Listening: How Green Was My Valley. And I did walk to work today

Moving: Walked five miles

12 August 2002: Still Leaving

"When you told me you were leaving me I did not know what to say but my eyes told no lies and my tears fell in a silent way."

Haitch gave me a few things as she packed: a purple corduroy hat, a slate blue embroidered box containing scented candles, and three Shoes books, Ballet, Dancing, and Theater. Also a dear card whose note reminded me of things I meant to give her, including one item that would do better along a road trip than in a care package.

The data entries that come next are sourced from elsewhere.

1. Na2NbF6 (space group P42/mnm): r2SCAN meta-GGA (remark: the magnetic order is undecided) maximum on-site magnetic moment 0.47 μB, μ_0M_s 0.09 T, energy gain of the FM state over the most stable alternative spin configuration 0.0 meV per magnetic atom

Calculated properties

Formula & Space group & Case & experiment & Functional & Remark & Surface energy [J/m2] \\
\hline
(0001)-oriented phenacite-type germanium(IV) nitride surface & - & 7.8 Å film & - & DFT-PBE & - & 1.94 \\
PdNiGe2 & Pmn21 & (100) surface, 3.6 Å film & - & DFT-r2SCAN & doubtful: it includes the strain energy of another functional's geometry & 1.16 \\
(111)-oriented fcc elemental silver surface & - & 12.0 Å film & Ag (Fm-3m): mean surface energy = 1.14 J/m² (crystal-vapour) & EAM (force field) & - & 0.91 \\
(001)-oriented pyrite-type platinum diantimonide surface & - & 13.1 Å film & - & SevenNet-l3i5 (machine-learned potential) & - & 0.58 \\
(001)-oriented Ni$_2$GeSi surface & P2$_1$/m, monoclinic & 17.0 Å film & - & DFT (LDA) & doubtful: it includes the strain energy of another functional's geometry & 1.74 \\
(10-10)-oriented Ta$_2$HfO$_6$ surface & P-3m1, trigonal & 6.3 Å film & - & RPBE & doubtful: it includes the strain energy of another functional's geometry & 0.45 \\
(11-20)-oriented Si$_3$C surface & R3m, rhombohedral & 5.1 Å film & - & DFT (LDA) & doubtful: it includes the strain energy of another functional's geometry & 1.36 \\
AlGaP2 & Pmmn & (001) surface, 7.2 Å film & - & RPBE & doubtful: it includes the strain energy of another functional's geometry & 0.28 \\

Computed values

Crystal; Space group; Theory; Mean distance from the W site to its 4 nearest neighbours [Å]
O5Pb2W; C2/m, #12; r²SCAN; 1.782
mercurous tungstate; C2/c, #15; r2SCAN+rVV10; 1.845
CNNbW; Pm, #6; r²SCAN; 2.099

DFT results

When the gas-phase dissociative electron attachment e⁻ + Mo(NtBu)Br → Mo(NtBu)⁻ + Br is calculated with B2GP-PLYP-D3(BJ)//ωB97X-D3(BJ) (remark: not checked against measurements; spin-contaminated), the thermodynamic threshold (T = 0 K) is 3.86 eV.
When the gas-phase dissociative ionization e⁻ + nBuSH → CH3CH2CH2CH2S + H⁺ + 2 e⁻ (parent molecule: 1-butanethiol) is calculated with PBE0-D3(BJ)//ωB97X-D3(BJ) (remark: not checked against measurements), the thermodynamic threshold (T = 0 K) is 17.18 eV.
We ran ωB97M-V//ωB97X-D3(BJ) on the gas-phase dissociative electron attachment e⁻ + RhH(PF3)4 → RhH(PF3)3 + PF3⁻ (remark: not checked against measurements) and found that its thermodynamic threshold (T = 0 K) is 1.66 eV.
We ran B2GP-PLYP-D3(BJ)//ωB97X-D3(BJ) on the gas-phase dissociative electron attachment e⁻ + As(OEt)3 → As(OEt)2 + OEt⁻ (remark: not checked against measurements) and found that its thermodynamic threshold (T = 0 K) is 1.72 eV.
We ran B2GP-PLYP-D3(BJ)//ωB97X-D3(BJ) on the gas-phase electron-impact dissociative ionization e + IrH(CO)4 → IrH(CO)3⁺ + CO + 2e (remark: not checked against measurements) and found that its thermodynamic threshold (T = 0 K) is 10.01 eV.
When the dissociative attachment process e + CF2ICF2I → CF2I + CF2I⁻ in the gas phase (parent molecule: tetrafluoro-1,2-diiodoethane) is calculated with PBE0-D3(BJ)//ωB97X-D3(BJ) (remark: not checked against measurements), the thermodynamic threshold (T = 0 K) is 1.14 eV.
When the EI fragmentation GeCl2(NH2) + e⁻ → [NH2]⁺ + GeCl2 + 2e⁻ (gas phase) is calculated with B2GP-PLYP-D3(BJ)//ωB97X-D3(BJ) (remark: not checked against measurements), the thermodynamic threshold (T = 0 K) is 12.71 eV.
When the gas-phase DEA pathway from MoF4(OH) to the fragment anion OH⁻ and its neutral counterpart MoF4 is calculated with PBE0-D3(BJ)//ωB97X-D3(BJ) (remark: not checked against measurements), the thermodynamic threshold (T = 0 K) is 1.69 eV.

As I scampered about getting ready to meet everyone for dinner and goodbye, this is what I compiled:

  • a box of Girl Scout Tagalongs. I have given her a box at late summer for three years now, when the Garcia effect from her overindulgence at regular Girl Scout cookie time has receded (this was the thing better for the road trip than a care package)
  • Nobody's Fool, because she's reading for pleasure for the first time in years. (Her first book was The Lovely Bones, this week's flavor of the month among escribitionists.) The main reason is that it's set in upstate New York, though about three hours closer to civilization than where she's headed. Other reasons are that I love it and that I heard about it from an old, briefly resurfaced, friend.
  • a collection of songs:
    • Billy Joel, New York State of Mind (even though she's moving to New York State, not New York City)
    • Shriekback, Everything that Rises Must Converge (for Flannery O'Connor)
    • Peter Gabriel, Mercy Street (for Anne Sexton)
    • Kate Bush, The Sensual World (for James Joyce)
    • Cat Stevens, Peace Train (in case she didn't know the non-10,000 Maniacs version)
    • David Gray, Babylon (I would have included Don Henley's "Boys of Summer," too, but I don't have it at all let alone on CD)
    • Cat Stevens, Into White (sad, because she's leaving)
    • Cowboy Junkies, If You Were the Woman and I Was the Man (because it's a great song)
    • Kate Bush, Jig of Life (a happy favorite of mine)
    • Peter Gabriel, Solsbury Hill (ditto)
    • Des'ree, You Gotta Be (because however pop and trite, it's soothing and reassuring and I like it, damn it)
    • k.d. lang, Constant Craving (why this one particularly? not sure)
    • Cowboy Junkies, Speaking Confidentially (obvious)
    • Innocence Mission, Wonder of Birds (because of Blake, and because various others on that album are too depressing or guilttrippy)
    • Kate Bush, Them Heavy People (because she is)
    • Michelle Shocked, Silent Way

    (Because I have too much time on my hands, I just ran the average of the release dates of those songs. 1986, OMFB. Even knocking out Cat's two it's 1988. Without the other two '70s and the single one from this millennium, 1989.)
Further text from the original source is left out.